We stress that it is a concordance of the Bible under discussion. A concordance lists the occurrences of specific words within a text so there are examples that list all the words that Shakespeare uses and even one for the lyrics of The Beatles so do not go on-line and buy the first concordance that you find.
Of all the basic tools for Bible study it is the concordance that has been rendered most obsolete by new technology. There are several websites that allow you to do most, if not all, that an old book-based concordance does at considerably less expense. For example, www.biblegateway.com allows exhaustive key word searches and almost all Bible apps allow you to search in a number of ways.

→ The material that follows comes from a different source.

DFT results

PBEsol gives Fe4Co5 [I4/mmm] a transverse sound velocity v_t of the polycrystalline aggregate of 3.056 km s⁻¹ and a Debye characteristic temperature from elastic data of 461.4 K. PBEsol predicts that Cu2GeSeTe2 [Cmc2_1] has a transverse sound velocity v_t of the polycrystalline aggregate of 1.935 km s⁻¹ and a Debye characteristic temperature from elastic data of 222.6 K. PBEsol gives LaSi5 [Immm] a transverse sound velocity v_t of the polycrystalline aggregate of 3.363 km s⁻¹ and a Debye characteristic temperature from elastic data of 425.1 K. EAM (force field) gives TiAlAg2 [Cmcm] (remark: doubtful: it relaxed to a cell whose proportions differ from the given one's by over 8%) a transverse sound velocity v_t of the polycrystalline aggregate of 1.987 km s⁻¹ and a Debye characteristic temperature from elastic data of 257.6 K. PBEsol predicts that Mg2Cd3Se2Te3 [Imm2] has a transverse sound velocity v_t of the polycrystalline aggregate of 1.654 km s⁻¹ and a Debye characteristic temperature from elastic data of 176.0 K. PBEsol predicts that K2Sb2STe2Se [P1] has a transverse sound velocity v_t of the polycrystalline aggregate of 1.209 km s⁻¹ and a Debye characteristic temperature from elastic data of 123.8 K. PBEsol predicts that SnPbGe3Si3 [Pm] has a transverse sound velocity v_t of the polycrystalline aggregate of 2.684 km s⁻¹ and a Debye characteristic temperature from elastic data of 303.5 K. HSE06 predicts that Ba2NaAuO4 [P4/mmm] has a transverse sound velocity v_t of the polycrystalline aggregate of 2.560 km s⁻¹ and a Debye characteristic temperature from elastic data of 331.7 K. PBEsol predicts that SrScAgSe3 [Cmcm] has a transverse sound velocity v_t of the polycrystalline aggregate of 2.099 km s⁻¹ and a Debye characteristic temperature from elastic data of 245.0 K. HSE06 gives Rh2CoAl3 [P4/mmm] a transverse sound velocity v_t of the polycrystalline aggregate of 3.850 km s⁻¹ and a Debye characteristic temperature from elastic data of 544.6 K. PET-MAD-S 1.6 (machine-learned potential) gives ordered ZnTe0.25Se0.75 [P-43m] a transverse sound velocity v_t of the polycrystalline aggregate of 2.300 km s⁻¹ and a Debye characteristic temperature from elastic data of 264.0 K. PBEsol gives Ba2GeS2Se2 [P2_1/m] a transverse sound velocity v_t of the polycrystalline aggregate of 1.866 km s⁻¹ and a Debye characteristic temperature from elastic data of 203.3 K. PBEsol gives Mg2Nb2O7 [C2/m] a transverse sound velocity v_t of the polycrystalline aggregate of 2.923 km s⁻¹ and a Debye characteristic temperature from elastic data of 411.7 K. PBEsol predicts that LaCo2GeP [I4mm] has a transverse sound velocity v_t of the polycrystalline aggregate of 3.047 km s⁻¹ and a Debye characteristic temperature from elastic data of 402.5 K. PBEsol gives Ba2SrGa3 [P-1] a transverse sound velocity v_t of the polycrystalline aggregate of 1.546 km s⁻¹ and a Debye characteristic temperature from elastic data of 155.8 K. PBEsol predicts that KRbLaYS4 [P2/m] has a transverse sound velocity v_t of the polycrystalline aggregate of 2.649 km s⁻¹ and a Debye characteristic temperature from elastic data of 290.2 K. SevenNet-l3i5 (machine-learned potential) gives Zr4Ti2AgIn [Pm] a transverse sound velocity v_t of the polycrystalline aggregate of 1.552 km s⁻¹ and a Debye characteristic temperature from elastic data of 190.8 K. PBEsol predicts that Na2AgTlBr3Cl3 [P1] has a transverse sound velocity v_t of the polycrystalline aggregate of 1.097 km s⁻¹ and a Debye characteristic temperature from elastic data of 123.6 K. PBEsol gives HfGeO4 [Cmmm] a transverse sound velocity v_t of the polycrystalline aggregate of 3.794 km s⁻¹ and a Debye characteristic temperature from elastic data of 566.4 K. SevenNet-l3i5 (machine-learned potential) predicts that KRb3BrCl3F4 [Amm2] has a transverse sound velocity v_t of the polycrystalline aggregate of 1.440 km s⁻¹ and a Debye characteristic temperature from elastic data of 161.3 K. LDA gives Ca4Te3O [Pm-3m] a transverse sound velocity v_t of the polycrystalline aggregate of 2.679 km s⁻¹ and a Debye characteristic temperature from elastic data of 295.5 K. PBEsol gives Ti4Pt4Ge3Si [Amm2] a transverse sound velocity v_t of the polycrystalline aggregate of 2.599 km s⁻¹ and a Debye characteristic temperature from elastic data of 336.6 K. PET-OMAD-S (machine-learned potential) predicts that Sc2Te2S [C2/c] has a transverse sound velocity v_t of the polycrystalline aggregate of 2.592 km s⁻¹ and a Debye characteristic temperature from elastic data of 291.4 K. PBEsol predicts that CuHg2AlSe2S2 [Fmm2] has a transverse sound velocity v_t of the polycrystalline aggregate of 1.794 km s⁻¹ and a Debye characteristic temperature from elastic data of 211.3 K. PET-MAD-S 1.6 (machine-learned potential) predicts that ordered MgTe0.25S0.75 [Cm] has a transverse sound velocity v_t of the polycrystalline aggregate of 2.598 km s⁻¹ and a Debye characteristic temperature from elastic data of 296.6 K. PBEsol gives ZrCuSn [P-6m2] a transverse sound velocity v_t of the polycrystalline aggregate of 2.849 km s⁻¹ and a Debye characteristic temperature from elastic data of 357.7 K. PBEsol gives Al2BPAs2 [P3m1] a transverse sound velocity v_t of the polycrystalline aggregate of 3.585 km s⁻¹ and a Debye characteristic temperature from elastic data of 445.3 K. MACE-MPA-0 (machine-learned potential) predicts that Ba2LaLuPd4P4 [C2/m] has a transverse sound velocity v_t of the polycrystalline aggregate of 2.055 km s⁻¹ and a Debye characteristic temperature from elastic data of 244.6 K. MACE-MPA-0 (machine-learned potential) predicts that BeInAlTe2Se2 [C2] has a transverse sound velocity v_t of the polycrystalline aggregate of 2.125 km s⁻¹ and a Debye characteristic temperature from elastic data of 231.2 K. PBEsol gives BaMn2NAs [I4mm] a transverse sound velocity v_t of the polycrystalline aggregate of 2.459 km s⁻¹ and a Debye characteristic temperature from elastic data of 324.2 K. PET-MAD-S 1.6 (machine-learned potential) gives In6As2PSb3 [C2/m] a transverse sound velocity v_t of the polycrystalline aggregate of 1.933 km s⁻¹ and a Debye characteristic temperature from elastic data of 219.7 K. PBEsol gives CuAgB2Se4 [P-1] a transverse sound velocity v_t of the polycrystalline aggregate of 1.872 km s⁻¹ and a Debye characteristic temperature from elastic data of 232.5 K.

The three “classic” concordances of yesteryear were all based on the King James Version. That of Alexander Cruden (169 -1770) is best avoided as he is neither comprehensive nor does he give access to the original languages. Both the concordances of James Strong (1822-1894) and Robert Young (1822-1888) are much more complete than Cruden’s and both, in their different ways, open up the original languages for us. All three are still in print and very easy to pick up second-hand but you need a KJV Bible to make them work. Those of us who grew up in the King James’ tradition (using, for example, the Revised Standard Version) can usually manage to “translate” back into “King James’ English” but if you cannot do this you are advised to select a more modern concordance based on a more modern text – or to work on-line.
Examples to consider:
Ellison, John W., Nelson’s Complete Concordance of the Revised Standard Version (New York: Nelson, 1957).
Goodrick, Edward W., and John R. Kohlenberger III, Zondervan NIV Exhaustive Concordance (3rd edition) (Grand Rapids, MI: Zondervan, 2013).
Kohlenberger, John R., III, The NRSV Concordance: Unabridged (Grand Rapids, MI: Zondervan, 1991).
Metzger, Bruce M., New Revised Standard Version Exhaustive Concordance (Nashville TN: Thomas Nelson, 1991).